One of the greatest problems governments will have to face in implementing any rural scheme for re-establishment of ex-members of the services will be the pressure of ill-informed public opinion influenced by public statements. Such statements too often emanate from the job-seeker, the land-seller seeking a profit, the badly-informed self-styled patriot, or local interests thinking selfishly in terms of the number of men settled and the amount of money spent in the district, instead of in terms of the number of men who can be successfully settled in the district. It is not patriotism, nor is it political wisdom, to urge governments to embark upon projects which cannot stand the test of expert analysis, and can only result in hardship and disillusionment for the individual, as well as an immense waste of public money, and a setback to agricultural progress in Australia. Governments and their administrations must approach the task with a' firm resolve to resist this type of pressure, and are entitled to look to soldiers' organizations and . the press for support in doing so.

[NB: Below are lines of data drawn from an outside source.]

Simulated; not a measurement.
{"formula": "AuF3", "space_group": "P6_122", "property": "spin–orbit splittings at the band edges", "method": {"name": "r²SCAN with spin–orbit coupling", "program": "dft", "known_error": "In our tests on 11 semiconductors with no atom heavier than tellurium, r²SCAN's split-off energies were typically 5% under the measured ones (in Carrier and Wei, arXiv:cond-mat/0403409), while its gaps are usually too narrow, and its spin splittings have had only one test against measurement (Sakano et al., arXiv:1205.3005)."}, "notes": ["The bands, and so the gap, were made self-consistent with spin–orbit coupling, with no atom moved.", "Coordinates of k are in the reciprocal axes of the conventional cell.", "The remaining notes are on the crystal's structure and ground state.", "In our tests on compounds of Rh, Ir, Pd, Pt or Au with oxygen or a halogen, the gap in r²SCAN+rVV10 was typically 30 to 50% narrower than HSE06's, which may itself be too wide.", "With spin–orbit coupling a gap in r²SCAN+rVV10 is usually too narrow, so it needn't be nearer the real one than the gap without."], "caution": "Some of these results are doubtful; see the notes after them.", "values": {"r²SCAN_gap_without_the_coupling_eV": 2.05, "r²SCAN_gap_with_the_coupling_eV": 1.92, "valence_top_at": "near k = (0.29, 0.29, 0)", "conduction_bottom_at": "near k = (0.5, 0, 0.08)", "valence_spin_splitting_meV": 21, "conduction_spin_splitting_meV": 14, "conduction_spin_splitting_coefficient_α_eV_Å": 0.22}, "structure": {"cell": {"a": 4.981, "c": 16.574}, "sites": [["Au", "6b", 0.235, 0.47, 0.25], ["F", "6a", 0.1426, 0, 0], ["F", "12c", 0.2214, 0.5414, 0.6623]], "relaxed_in": "r²SCAN+rVV10", "starting_structure": "a calculated one from the Materials Project"}, "ground_state": {"method": "r²SCAN+rVV10", "program": "dft", "energy_above_hull_meV_per_atom": 0, "magnetic_order": "none"}, "notes_on_the_results": {"notes": ["r²SCAN's gap with the coupling, 1.92 eV, is well under HSE06's with spin–orbit coupling, 3.47, which can make the spin splittings many times too large.", "Without the coupling, neither edge is a threefold level that lies clear of the other bands, so no split-off energy is given.", "Spins at the valence edge: the band's two branches lie 21 meV apart. The edge is a valley away from the k-points at which time reversal makes them meet, so it has no linear coefficient. Of such points the band comes nearest to the edge at M, 14 meV lower, near which its branches part by 2αk, with α of 0.27 eV Å along [0 0 1], 0.09 along [0 1 0], and next to nothing at right angles to both.", "Spins at the conduction edge: the band's two branches lie 14 meV apart. The edge lies 0.032 Å⁻¹ from M, where time reversal makes them meet, and 4.3 meV lower than the band there. Near M they part by 2αk, with a linear coefficient α of 0.22 eV Å along [0 0 1], 0.15 along [2 1 0], and 0.09 at right angles to both. The spins point towards the point or away from it, in a radial pattern, one way where k lies along [0 0 1] and the other way where it lies across that. Their component along any one axis makes up at most 59% of their squared length, with each direction of k weighted by its splitting squared. Rashba's pattern makes up 0% of the spins' squared length, with the same weights."]}, "run_times": {"this_property": ["r²SCAN single point, 2 runs (24 atoms): 19 s (50 k-points) and 31 s (192 k-points) on 4 vCPUs (AMD EPYC).", "r²SCAN single point with band energies, 2 runs (24 atoms, 50 k-points): 14 s (bands at 26 k-points) and 18 s (bands at 45 k-points) on 16 vCPUs (AMD EPYC).", "r²SCAN single point with band energies (24 atoms, 50 k-points, bands at 19 k-points): 27 s on 4 vCPUs (AMD EPYC).", "r²SCAN+SOC single point with band energies (24 atoms, 50 k-points, with a search for the band edges over many further k-points): 72 s on 16 vCPUs (AMD EPYC).", "Together these used 33 vCPU-minutes."]}}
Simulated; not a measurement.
{"formula": "AgH2As3O9", "space_group": "P-1", "property": "refractive index and optical absorption", "method": {"name": "r²SCAN by independent particles, moved to HSE06's gap, without excitons, local fields, phonons or spin–orbit coupling", "program": "dft", "known_error": "In our tests on 54 crystals with direct gaps over 1.2 eV, it missed the refractive index measured below the gap by 3% on average, while Abbe numbers were about a quarter too high, and absorption near the edge was often only half the measured."}, "notes": ["The onsets share the error of HSE06's gap. In our tests on 80 compounds of Cu or Ag, HSE06 missed the measured gap by 0.35 eV on average, and was usually too narrow.", "The remaining notes are on the crystal's structure and ground state.", "r²SCAN puts Cu's and Ag's filled d levels too high, so such a compound's gap is typically 0.8 to 1.5 eV too narrow, and can close."], "structure": {"cell": {"a": 7.197, "b": 7.673, "c": 7.914, "alpha": 110.82, "beta": 106.55, "gamma": 105.59}, "sites": [["Ag", "2i", 0.2012, 0.175, 0.4598], ["H", "2i", 0.1463, 0.8179, 0.8944], ["H", "2i", 0.3669, 0.6303, 0.5719], ["As", "2i", 0.1278, 0.6501, 0.3319], ["As", "2i", 0.3166, 0.1685, 0.0484], ["As", "2i", 0.3441, 0.564, 0.0234], ["O", "2i", 0.099, 0.8541, 0.4566], ["O", "2i", 0.1054, 0.5561, 0.8534], ["O", "2i", 0.1159, 0.9308, 0.8815], ["O", "2i", 0.1853, 0.316, 0.0016], ["O", "2i", 0.2174, 0.5319, 0.4637], ["O", "2i", 0.3073, 0.715, 0.2356], ["O", "2i", 0.405, 0.2095, 0.281], ["O", "2i", 0.4122, 0.4332, 0.8207], ["O", "2i", 0.4888, 0.8131, 0.0394]], "relaxed_in": "r²SCAN", "starting_structure": "a measured one from the Crystallography Open Database"}, "values": {"refractive_index_at_long_wavelengths": 1.79, "electronic_permittivity": 3.2, "refractive_index_at_589_nm": 1.82, "refractive_index_at_589_nm_by_polarisation": {"at 51° from c": 1.8, "at 31° from b": 1.82, "at 37° from a": 1.85}, "birefringence_at_long_wavelengths": 0.041, "birefringence_at_589_nm": 0.054, "abbe_number": 28, "onset_of_direct_absorption_at_1_per_μm_eV": 3.31, "onset_above_band_gap_eV": 0.56, "onset_of_direct_absorption_at_10_per_μm_eV": 5.52, "direct_absorption_at_589_nm_per_μm": 0, "efficiency_of_an_ideal_solar_cell_0.5_μm_thick_by_direct_absorption_percent": 2.7}, "ground_state": {"method": "r²SCAN", "program": "dft", "energy_above_hull_meV_per_atom": 0, "magnetic_order": "none"}, "notes_on_the_results": {"notes": ["Every transition is moved up by 1.32 eV, which makes the least direct gap 2.82 eV, as in HSE06. The band gap in HSE06 is 2.75 eV, and without phonons nothing is absorbed between the two.", "The transition across r²SCAN's least direct gap, at Γ, is forbidden or nearly so: its Kane energy 2|p|²/m is under 0.01 eV. The first transition at that point whose mean Kane energy is 1 eV or more lies 2.79 eV higher.", "Direct absorption that is under 1 per μm, but can still matter in a thick piece, begins at the least direct gap of 2.82 eV.", "Some polarisation reaches 1 per μm at 3.14 eV, and at 3.54 eV all of them do, a spread of 0.40 eV. The first polarisation lies at 35° from a and the last at 49° from c, 87° apart.", "Up to 10 eV, the mean ε₂, smoothed, has peaks of 0.53 at 4.7 eV, 2.3 at 8.3 eV and 2.2 at 9.5 eV.", "Sunlight (AM1.5G) offers 3.6 mA/cm² above the band gap of 2.75 eV, of which a film 500 nm thick on a mirror, with no reflection at its front, absorbs 1.2 by direct transitions. With only the radiative loss of a perfect absorber with that gap, a film's efficiency would be 2.7%."]}, "run_times": {"this_property": ["HSE06 single point with band energies (30 atoms, 48 k-points, bands at 5 k-points): 69 s on 32 vCPUs (AMD EPYC).", "r²SCAN single point with independent-particle optics, 2 runs (30 atoms, 48 k-points): 17 s (1 k-point for the optics, 41 empty bands) and 6.8 min (81 empty bands) on 16 vCPUs.", "Together these used 2.5 vCPU-hours."]}}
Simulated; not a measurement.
{"formula": "Sc2Co", "space_group": "I4/mcm", "property": "relaxed structure and ground state", "method": {"name": "optB88-vdW", "program": "VASP 6.6.1", "in_general": "The crystal is relaxed with density functional theory in VASP, a plane-wave PAW code, using optB88-vdW, a nonlocal van der Waals functional, with spin. DFT starts from a learned potential's guess (PET-MAD or PET-OMat) where that lies near the starting structure, and from the starting structure too where the guess goes far. A few collinear magnetic orders are tried wherever a moment survives, and the relaxation keeps the starting symmetry unless such an order lowers it. All this is at 0 K, for perfectly ordered crystals, without zero-point energy, spin–orbit coupling or a Hubbard U. VASP gives the energies, forces and stresses, and our own optimiser moves the atoms and the cell, with the stress corrected for the finite cutoff."}, "values": {"volume_Å3_per_atom": 18.25, "density_g_per_cm3": 4.52, "formation_energy_eV_per_atom": -0.312, "band_gap_eV": 0.0, "magnetic_order": "none"}, "structure": {"cell": {"a": 6.241, "c": 5.622}, "sites": [["Sc", "8h", 0.1785, 0.6785, 0], ["Co", "4a", 0, 0, 0.25]], "relaxed_in": "optB88-vdW", "starting_structure": "a measured one from the Crystallography Open Database", "before_relaxation": {"space_group": "I4/mcm", "cell": {"a": 6.377, "c": 5.618}, "sites": [["Sc", "8h", 0.1744, 0.6744, 0], ["Co", "4a", 0, 0, 0.25]]}}, "measured": ["Measured at an unlisted temperature: a = 6.377 Å and c = 5.618 Å (Havinga et al., Journal of the Less-Common Metals 27, 169, 1972; COD 1524513). The relaxed volume is 4.2% smaller. In the measured cell, the relaxed fractional coordinates put every atom within 0.04 Å of its measured place."], "notes_on_the_results": {"notes": ["Relaxed Sc₂Co: space group I4/mcm, 6 atoms in the primitive cell, 18.25 Å³ per atom, 4.52 g/cm³", "Neighbours: Sc has 4 Co at 2.69 Å and 11 Sc at 3.08 to 3.59 Å. Co has 8 Sc at 2.69 Å and 2 Co at 2.81 Å.", "Formation energy: −0.312 eV per atom, from hcp Sc (space group P6_3/mmc) and ferromagnetic hcp Co (space group P6_3/mmc).", "Magnetism: no moments. No lower state came from starting with parallel or opposed spins.", "Band gap (optB88-vdW): none, so it is a metal. The density of states at the Fermi level, averaged over about 0.1 eV, is 1.31 per eV per atom."]}, "run_times": {"this_calculation": ["VASP, optB88-vdW single point, 16 runs: from 47 s (6 atoms, 45 k-points, spin-polarised, light settings) to 6.5 min (12 atoms, 108 k-points, spin-polarised, light settings) on 16 vCPUs, summing to 41 min.", "The learned potential PET-OMat, finite-difference Hessian to precondition DFT's relaxation, 2 runs (6 atoms): 7 to 10 s each on 4 vCPUs (AMD EPYC).", "VASP, optB88-vdW relaxation, 2 runs (6 atoms): 5.6 min (192 k-points, 4 steps) and 5.9 min (8×8×8 k-mesh, 3 steps) on 16 vCPUs (AMD EPYC).", "VASP, optB88-vdW single point with band energies (6 atoms, 8×8×8 k-mesh, bands at 106 k-points): 2.7 min on 16 vCPUs (AMD EPYC).", "Together these used 15 vCPU-hours."]}}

The statement that I read earlier shows that the Government has the support of ex-servicemen's organizations in this regard. The Government is determined that, as far as the Commonwealth is concerned, the interests of ex-servicemen will remain the first consideration of the administrators of our land settlement schemes. We shall refuse to be stampeded into ill-advised plans and projects which have been advanced by honorable gentlemen opposite.

Question put -

That the words proposed to be left out (Mr. Anthony's amendment) stand part of the question.